A record number of lesbian, gay, bisexual or transgender candidates are running for office in November.

According to The New York Times, more than 400 LGBT candidates are running for office this fall. Roughly half of these candidates are running for state offices.

Annise Parker, CEO of the LGBTQ Victory Fund, said that state representation is crucial to defeating anti-LGBT laws. According to the Human Rights Campaign, more than 120 such bills were introduced across 30 states in 2017.

“We have seen a clear correlation between the presence of our legislators and passage of that legislation,” Parker told the Times.

The rainbow wave of candidates comes after the Trump administration has made several attempts to roll back protections for the community, including an attempt to ban transgender people from serving openly in the military and the Department of Justice's recent decision to create a task force on so-called religious freedom, which is widely seen as an attempt to discriminate against LGBT people.

(Related: Jeff Sessions announces “religious freedom” task force.)

High-profile candidates include Senator Tammy Baldwin of Wisconsin, who is seeking re-election; Colorado Representative Jared Polis, who is running for governor of Colorado; and Representative Kyrsten Sinema of Arizona, who is seeking the Democratic nomination for the Senate.

The Times profiled several state candidates, including Sharice Davis, a lesbian and a Native American who will be on Tuesday's primary ballot.

“I am sure there are going to be older people who are concerned about my being out or being a woman or being a pro-choice candidate or something,” said Davis, a House candidate from Kansas. “But I wouldn't be running if I thought that number was so high that it was unrealistic to be elected.”
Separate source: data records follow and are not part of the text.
- rocksalt TiC, -1.6% biaxial strain in the (001) plane: r2SCAN ρ_0λ along c 24.16 10⁻¹⁶ Ω m², strain energy 10.03 meV per atom, mean in-plane normal stress in the tension-positive convention -10.36 GPa
- CsCl-type CoAl, +1.6% biaxial strain in the (001) plane: PBE ab-plane ρ × λ 15.68 10⁻¹⁶ Ω m², ρ_0λ along c 19.91 10⁻¹⁶ Ω m², strain energy 5.714 meV per atom, mean in-plane normal stress in the tension-positive convention 4.863 GPa
- tetragonal Cd2 Hg1 S1 Se2 [No. 119]: Stillinger-Weber (force field) wavenumber of the lowest-lying optical phonon at the Brillouin zone centre (negative if imaginary) 68.55 cm^-1
- rhombohedral N2 Si1 Zn1 [No. 160], -0.75% biaxial strain in the (0001) plane: vdW-DF cell volume per atom 11.0 A^3/atom
- tetragonal Cs1 I2 Na1 [No. 123]: PBEsol calculated E_g 2.99 eV
- LiGaO2 [I41/amd]: PBEsol cell volume per atom 8.7 A^3/atom; vs measured: LiGaO2 (Pna21): volume 10.75 Å³/atom (diffraction)
- tetragonal rutile SnO2: HSE06+D3(BJ) calculated direct gap E_g,dir 2.758 eV; vs measured: band gap 3.7 eV (rutile)
- trigonal Al3 Pt2 [No. 164], +1% uniaxial strain along [0001], other dimensions held: MEAM (force field) strain energy 1.466 meV per atom, uniaxial tensile stress (negative in compression) 2.822 GPa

Simulation summary

1. AlAsO4 in P21: r²SCAN E_hull 24 meV/atom, cohesion energy 5.12 eV atom⁻¹, calculated density 2.80 g/cm^3; vs lab value: AlAsO4 (alarsite, P3121): density = 3.32 g/cm³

Computed values

compound	symmetry	theory	remark	ΔE_mix vs. Cm Cu2MgSnSTe3 and Cm Cu2MgTiSTe3 [meV per atom]
monoclinic Cu4Mg2TiSnS2Te6	Cm, #8	B1WC	doubtful: it includes the strain energy of another functional's geometry	1.786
DFT results

When hcp Mg is calculated with MEAM (force field), the ΘD (elastic) is 383.4 K. In the lab, it shows a Debye temperature of 318 K (hexagonal).

When Si4GeSn3 (P2) is calculated with GFN1-xTB (tight binding), the ΘD (elastic) is 255.3 K.

We ran PET-OMat-S (machine-learned potential) on Si₆GeSn₅ (Cm) and found that its ΘD (elastic) is 283.5 K.

We ran DFT-PBEsol on Heusler Co₂MnGa and found that its ΘD (elastic) is 486.0 K. Experimentally, it has a Debye temperature of 360 K (L21 full Heusler, single crystal, calorimetric, specific heat).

Simulation summary

Q: What does r2SCAN+D3(BJ)-ATM give for FrOsF6 (space group R-3m) (+1% biaxial strain in the (10-10) plane)?
A: The net spin moment is 0.38 μB/atom.

Q: What does r²SCAN give for TaVGe (space group P-62m)?
A: The net spin moment is 0.42 μB/atom.

Q: What does r²SCAN give for CuPt2Co (space group Pmmm)?
A: The net spin moment is 0.68 μB/atom.

Task: estimate the PBEsol result for PtCoRuW (space group Pmmm) (lattice fixed to that of WRuCoNi).
Answer: net spin moment 0.00 μB/atom

Q: What does AM05 give for CdTiMg2 (space group P4/mmm) (remark: not the ground state)?
A: The net spin moment is 0.00 μB/atom.

Task: estimate the LDA result for diiron silicide (space group P-3m1).
Answer: net spin moment 0.63 μB/atom

Q: What does HISS give for Pd2Cu2Co (space group P3m1) (pressure: 16 GPa)?
A: The net spin moment is 0.43 μB/atom.

Task: estimate the r²SCAN result for SrMn2P2 (space group P-3m1) (remark: doubtful: it relaxed to a cell whose proportions differ from the given one's by over 8%).
Answer: net spin moment 1.96 μB/atom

Computed values

| Compound | Space group | Theory | Remark | Heat of formation [eV per atom] | measured |
|---|---|---|---|---|---|
| TaS | P-6m2 | MS2 | - | -0.70 | - |
| lead zinc sulfide (PbZnS<sub>2</sub>) | R3m | DFT (PBE) | - | -0.53 | - |
| TiNbMo<sub>2</sub> intermetallic | Fm-3m | r2SCAN+rVV10 | - | -0.07 | - |
| PtAgIr3 | R3m | r2SCAN+rVV10 | doubtful: it includes the strain energy of another functional's geometry | 0.18 | - |
| Hf<sub>4</sub>TiCN<sub>4</sub> | R3m | DFT (PBE) | - | -1.60 | - |
| bismuth iodide (BiI) | F-43m | PET-OMat-S (machine-learned potential) | doubtful: it includes the strain energy of another functional's geometry | 0.50 | BiI (C2/m): formation enthalpy -13.33 kcal/mol (298 K) |
| tantalum vanadium chromium carbide (TaVCrC) | P-3m1 | LAK | doubtful: it includes the strain energy of another functional's geometry | 0.07 | - |
| MnAuNiIn intermetallic | F-43m | revPBE | doubtful: it includes the strain energy of another functional's geometry | -0.03 | - |
| ZnCd2Se2Te | P3m1 | DFT (PBEsol) | - | -0.52 | - |
| Hf<sub>3</sub>As<sub>2</sub>S<sub>3</sub> | P-62m | DFT (PBE) | doubtful: it includes the strain energy of another functional's geometry | -1.14 | - |
| LiLaNb2O7 | I-4m2 | revPBE | doubtful: it includes the strain energy of another functional's geometry | -2.80 | - |
| ZrWSn2S8 | C2/m | DFT (PBEsol) | doubtful: it includes the strain energy of another functional's geometry | -0.77 | - |
| Ni<sub>3</sub>Ag<sub>2</sub>CuSn<sub>2</sub> intermetallic | Pmm2 | MACE-MPA-0 (machine-learned potential) | doubtful: it relaxed to a cell whose proportions differ from the given one's by over 8% | -0.02 | - |
| zirconium tantalum silicide (ZrTa<sub>3</sub>Si<sub>4</sub>) | Cmc2<sub>1</sub> | DFT (PBEsol) | - | -0.60 | - |
| CuGeSeTe | P4/mmm | DFT (PBEsol) | - | -0.06 | - |
| Ca<sub>4</sub>CI<sub>4</sub> | I4/mmm | DFT-LDA | - | -1.37 | - |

DFT results

With r2SCAN+rVV10, we obtain for amorphous germanium-selenium (45 at.% Ge and 55 at.% Se) (remark: a learned potential made the glass) a mean Z*_Ge of 2.22 e and a mean Z*_Se of -1.81 e.
With r2SCAN+rVV10, we obtain for amorphous Si13.2Hf12.5La9.1O65.2 (remark: a learned potential made the glass) a mean Z*_Hf of 4.71 e, a mean Z*_La of 4.13 e, a mean Z*_O of -2.16 e and a mean Z*_Si of 3.35 e.
Calculations on amorphous Hf22.6Zr8.4Al2.7O66.2 with r2SCAN+rVV10 (remark: a learned potential made the glass) yield a mean Z*_Al of 3.02 e, a mean Z*_Hf of 5.00 e, a mean Z*_O of -2.48 e and a mean Z*_Zr of 5.05 e.
Calculations on amorphous (B0.65Al0.35)2O3 with r2SCAN+rVV10 (remark: a learned potential made the glass) yield a mean Z*_Al of 2.76 e, a mean Z*_B of 2.20 e and a mean Z*_O of -1.59 e.
With r2SCAN+rVV10, we obtain for amorphous Zr58La25Hf17 oxide (remark: a learned potential made the glass) a mean Z*_Hf of 4.88 e, a mean Z*_La of 4.27 e, a mean Z*_O of -2.58 e and a mean Z*_Zr of 5.05 e.
With r2SCAN+rVV10, we obtain for amorphous Ta59Al18Zr18Ba5 oxide (remark: a learned potential made the glass) a mean Z*_Al of 3.20 e, a mean Z*_Ba of 2.91 e, a mean Z*_O of -2.37 e, a mean Z*_Ta of 5.75 e and a mean Z*_Zr of 5.39 e.
Calculations on amorphous (Hf0.74Ti0.26)O2 with r2SCAN+rVV10 (remark: a learned potential made the glass) yield a mean Z*_Hf of 5.14 e, a mean Z*_O of -2.54 e and a mean Z*_Ti of 4.85 e.
Calculations on amorphous Ta12.1Hf11.8Sc8.9O67.2 with r2SCAN+rVV10 (remark: a learned potential made the glass) yield a mean Z*_Hf of 5.04 e, a mean Z*_O of -2.44 e, a mean Z*_Sc of 3.96 e and a mean Z*_Ta of 5.73 e.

“Having LGBT people sitting in the room while decisions are being made, and sitting there as peers, will shift the conversation,” she added. “I think it's important that the lived experiences and the point of view of LGBT folks be included in conversations that affect all of us.”

Most of the candidates are Democrats. Peter Boykin, the founder of Gays for Trump, is running for North Carolina's Legislature as a Republican.

“The LGBTQ community have been brainwashed that the Democratic Party is for their best interests, and it's not the case,” Boykin, 40, said, noting that former President Barack Obama and Hillary Clinton initially opposed marriage equality. He added that it's better to work from inside the party to increase acceptance.

There are about 500 openly LGBT elected officials in the United States, or 0.1 percent of elected officials.